| Required action A |
According to the message on merge error handling, which function is the writer "not sure why we need"?
| Required action B |
Using the code quoted in the message on merge error handling, explain in one or two sentences what makes it return the "permission conflict" error.

I'm not sure I understand the issue correctly.

Is this because I fetch an entry from the index to have the mode of the
file, instead of using `our_mode'?  So I should move the error handling
of ll_merge()/xdl_merge() and the detection of the permission conflict
before writing in the file, and call open(…, our_mode)?

I'm also not sure why we need adjust_shared_perm() here.

>> +	if (ret != 0 || !orig_blob)
>> +		ret = error(_("content conflict in %s"), path);
>> +	if (our_mode != their_mode)
>> +		return error(_("permission conflict: %o->%o,%o in %s"),
>> +			     orig_mode, our_mode, their_mode, path);
>> +	if (ret)

| Exercise data |
"None up to 923 K in rev-vdW-DF2, r²SCAN+rVV10, optB88-vdW and RPBE. Any metal from the precursor by itself grows at this compound face's rates, though it would soon cover the face, so such growth may be false. As the precursor lands, a ligand already lets go of much of its hold on the metal, so its binding includes that, and its first barriers aren't those of the whole molecule. Whether a search finds such a form is partly chance, and can make similar precursors' binding differ by over 2 eV. The precursor's carbon has no sink in the model's main runs, so any that stays shuts the face, and limits the growth by assumption. A lack of deposition by the precursor alone, or a window's upper end, is therefore no sign that it's stable. In the other limit, if its carbon can also become graphite with no barrier, which may be too easy, the precursor alone first goes on depositing at 475 °C in rev-vdW-DF2. Only bare C atoms and chains become graphite, so any other fragments can jam the face, and delay that by over 100 K. Near or below the simulated amounts of Si*, DFT's layers rebuild the face or react, so their saturation is unsure, and a real face may go on reacting."}, {"member": "Ni(CO)4", "note": "None up to 923 K in rev-vdW-DF2, r²SCAN+rVV10, optB88-vdW and RPBE. The cycles already deposit from 323 K in rev-vdW-DF2 (solid C), 398 K in r²SCAN+rVV10 (solid C), 348 K in optB88-vdW (solid C) and 323 K in RPBE (solid C), and only the favouring of that solid keeps this from counting. How much of it would form wasn't calculated. Any metal from the precursor by itself grows at this compound face's rates, though it would soon cover the face, so such growth may be false. The precursor's carbon has no sink in the model's main runs, so any that stays shuts the face, and limits the growth by assumption. A lack of deposition by the precursor alone, or a window's upper end, is therefore no sign that it's stable. In the other limit, if its carbon can also become graphite with no barrier, which may be too easy, the precursor alone first goes on depositing at 50 °C in rev-vdW-DF2. Only bare C atoms and chains become graphite, so any other fragments can jam the face, and delay that by over 100 K. Near or below the simulated amounts of Si*, DFT's layers rebuild the face or react, so their saturation is unsure, and a real face may go on reacting."}, {"member": "Ni(EtCp)2", "note": "None up to 923 K in rev-vdW-DF2, r²SCAN+rVV10, optB88-vdW and RPBE. Any metal from the precursor by itself grows at this compound face's rates, though it would soon cover the face, so such growth may be false. The precursor's carbon has no sink in the model's main runs, so any that stays shuts the face, and limits the growth by assumption. A lack of deposition by the precursor alone, or a window's upper end, is therefore no sign that it's stable. In the other limit, if its carbon can also become graphite with no barrier, which may be too easy, the precursor alone first goes on depositing at 225 °C in rev-vdW-DF2. Only bare C atoms and chains become graphite, so any other fragments can jam the face, and delay that by over 100 K. Growth counts as self-limited at 400 to 625 °C in rev-vdW-DF2, though it's unlimited at a lower temperature. Only thresholds tell the two apart, so it may still rise in step with the dose. In rev-vdW-DF2 at 400 °C a dose converts or removes nearly all of the main solid in the one layer within reach, so with a deeper reach it might go on. Near or below the simulated amounts of Si*, DFT's layers rebuild the face or react, so their saturation is unsure, and a real face may go on reacting."}, {"member": "Ni(Me-amd)2", "note": "None up to 923 K in rev-vdW-DF2, r²SCAN+rVV10, optB88-vdW and RPBE. The cycles already deposit from 323 K in rev-vdW-DF2 (solid C), 423 K in r²SCAN+rVV10 (solid C) and 323 K in RPBE (solid C), and only the favouring of that solid keeps this from counting. How much of it would form wasn't calculated. Any metal from the precursor by itself grows at this compound face's rates, though it would soon cover the face, so such growth may be false. As the precursor lands, a ligand already lets go of much of its hold on the metal, so its binding includes that, and its first barriers aren't those of the whole molecule. Whether a search finds such a form is partly chance, and can make similar precursors' binding differ by over 2 eV. The precursor's carbon has no sink in the model's main runs, so any that stays shuts the face, and limits the growth by assumption. A lack of deposition by the precursor alone, or a window's upper end, is therefore no sign that it's stable. In the other limit, if its carbon can also become graphite with no barrier, which may be too easy, the precursor alone first goes on depositing at 50 °C in rev-vdW-DF2. Only bare C atoms and chains become graphite, so any other fragments can jam the face, and delay that by over 100 K. At 100 to 125 °C in rev-vdW-DF2; 150 °C in r²SCAN+rVV10 the cycles don't settle, but swing, and their mean is given. Such swings need the model's uniform layer, and may not be real. In rev-vdW-DF2 at 125 to 150 °C a dose converts or removes nearly all of the main solid in the one layer within reach, so with a deeper reach it might go on. Near or below the simulated amounts of Si*, DFT's layers rebuild the face or react, so their saturation is unsure, and a real face may go on reacting."}, {"member": "Ni(PF3)4", "note": "None up to 923 K in rev-vdW-DF2, r²SCAN+rVV10, optB88-vdW and RPBE. Any metal from the precursor by itself grows at this compound face's rates, though it would soon cover the face, so such growth may be false. Growth counts as self-limited at 125 to 150 °C in optB88-vdW, though it's unlimited at a lower temperature. Only thresholds tell the two apart, so it may still rise in step with the dose. Near or below the simulated amounts of Si*, DFT's layers rebuild the face or react, so their saturation is unsure, and a real face may go on reacting."}, {"member": "Ni(dmap)2", "note": "None up to 923 K in rev-vdW-DF2, r²SCAN+rVV10, optB88-vdW and RPBE. Any metal from the precursor by itself grows at this compound face's rates, though it would soon cover the face, so such growth may be false. The precursor's carbon has no sink in the model's main runs, so any that stays shuts the face, and limits the growth by assumption. A lack of deposition by the precursor alone, or a window's upper end, is therefore no sign that it's stable. In the other limit, if its carbon can also become graphite with no barrier, which may be too easy, the precursor alone first goes on depositing at 425 °C in rev-vdW-DF2. Only bare C atoms and chains become graphite, so any other fragments can jam the face, and delay that by over 100 K. Near or below the simulated amounts of Si*, DFT's layers rebuild the face or react, so their saturation is unsure, and a real face may go on reacting."}, {"member": "Ni(iPr-amd)2", "note": "None up to 923 K in rev-vdW-DF2, r²SCAN+rVV10, optB88-vdW and RPBE. Any metal from the precursor by itself grows at this compound face's rates, though it would soon cover the face, so such growth may be false. The precursor's carbon has no sink in the model's main runs, so any that stays shuts the face, and limits the growth by assumption.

| Expected answer A |
adjust_shared_perm()

| Expected answer B |
The code compares our_mode with their_mode. If the two differ, it returns the "permission conflict" error.